Even on a cold, windy spring day or a freezing day in the middle of winter, the sight of a dog, a tall bearded man and a bicycle isn’t uncommon in the North Dakota State physics department.
“I actually don’t own a car,” Alexander Wagner, a professor in the physics department, said, “so I bike to work every day.”
For Wagner, biking is a good way to combine transportation and exercise.
Wagner, originally from Germany, is used to biking to get around, since it is a more common form of transportation in Germany than it is in the U.S.
“If I ever go without biking, I miss it,” Wagner said.
The middle of winter doesn’t stop Wagner, even though he says he falls most years.
“People think biking is something you can only do in the summer in North Dakota, but if you put on enough clothes, it’s actually perfectly fine in the winters — plus, this year I didn’t even fall,” Wagner noted cheerfully, even though he bikes close to four miles to get to campus in all weather conditions.
On most days, Skye, Wagner’s goldendoodle, accompanies him.
“Originally, I brought her to the department when she was a puppy,” Wagner said, “and students would tell me they always knew when I arrived because of all the ‘oohs’ and ‘ahhs’ over Skye.”

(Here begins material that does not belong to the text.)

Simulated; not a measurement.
{"formula": "InGa2As3", "space_group": "Cc", "property": "self-trapping of a carrier as a small polaron", "of": {"carrier": "electron"}, "method": {"name": "r²SCAN+rVV10 supercell at one k-point, searched from several distortions in PBEsol, with the carrier's self-interaction avoided by taking its energy from an orbital of the distorted, neutral cell and its forces from a run with a twentieth of it", "program": "VASP 6.6.1, with our DFT code for the permittivities", "known_error": "In 34 cases in oxides and halides, of which only three were free holes, it agreed with measurement on whether a carrier traps itself."}, "notes": ["A starting distortion around a single atom was calculated for Ga and In, and for no other element.", "Only a few of the crystal's bonds and sites were distorted, so a trap elsewhere isn't ruled out."], "caution": "The crystal's structure or ground state is in some doubt; see the notes after the results.", "values": {"trapping_energy_eV": 0.0}, "structure": {"cell": {"a": 7.085, "b": 12.295, "c": 7.073, "beta": 109.27}, "sites": [["In", "4a", 0, 0.086, 0], ["Ga", "4a", 0.0003, 0.417, -0.0001], ["Ga", "4a", 0.4992, 0.246, -0.0006], ["As", "4a", 0.364, 0.4071, 0.1102], ["As", "4a", 0.3675, 0.2399, 0.6302], ["As", "4a", 0.3918, 0.0817, 0.1321]], "relaxed_in": "r²SCAN+rVV10", "starting_structure": "a calculated one from the Alexandria database"}, "ground_state": {"method": "r²SCAN+rVV10", "program": "our DFT code", "energy_above_hull_meV_per_atom": 11, "magnetic_order": "none"}, "notes_on_the_results": {"notes": ["The supercell has 48 atoms, and its images lie 10.8 Å apart. In that cell, at one mean-value k-point, away from Γ, VASP relaxed four starting distortions with PBEsol, in which none bound the electron, and then the likeliest of them with r²SCAN+rVV10. In r²SCAN+rVV10, at that k-point, the undistorted cell's lowest empty orbital is 48% on As, 46% on Ga and 6% on In, counting only what lies within spheres about the atoms, which would miss much of it if it is s-like.", "No self-trapped electron was found. From the likeliest starting structure it spread too far to count as localised in both functionals, even when the forces that it exerts on the atoms were artificially increased. So the trapping energy is given as 0. A large polaron, wider than the cell, isn't ruled out.", "The remaining notes are on the crystal's structure and ground state.", "At its size, the gap in r²SCAN+rVV10 is typically 20 to 40% too narrow, by our tests, and can be under half the real one."]}, "run_times": {"this_property": ["Our DFT code, r²SCAN single point, 2 runs (12 atoms): 11 s (36 k-points) and 29 s (135 k-points) on 4 vCPUs (AMD EPYC).", "Our DFT code, r²SCAN single point with band energies (12 atoms, 100 k-points, bands at 150 k-points): 32 s on 16 vCPUs (AMD EPYC).", "Our DFT code, r²SCAN single point with band energies (12 atoms, 100 k-points, bands at 5 k-points): 25 s on 4 vCPUs (AMD EPYC).", "Our DFT code, r²SCAN DFPT Γ-point phonons, permittivity and Born charges with their ground state (12 atoms, 135 k-points, further k-points of its own for the field's response): 3.8 min on 16 vCPUs (AMD EPYC)."]}}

Skye has since become a fixture in the department, and Wagner believes she increased his research productivity.
“The department received her really well — students like her, faculty like her — more students and people want to be here to see Skye, which results in conversations about physics,” Wagner said, “and plenty of students stop by to see her, even if they aren’t involved in physics.”
Skye brings lots of positive aspects with her presence — Wagner thinks she makes him less intimidating and more approachable for students.
“Plus, she encourages me to get out of the office and go for walks, which is good.”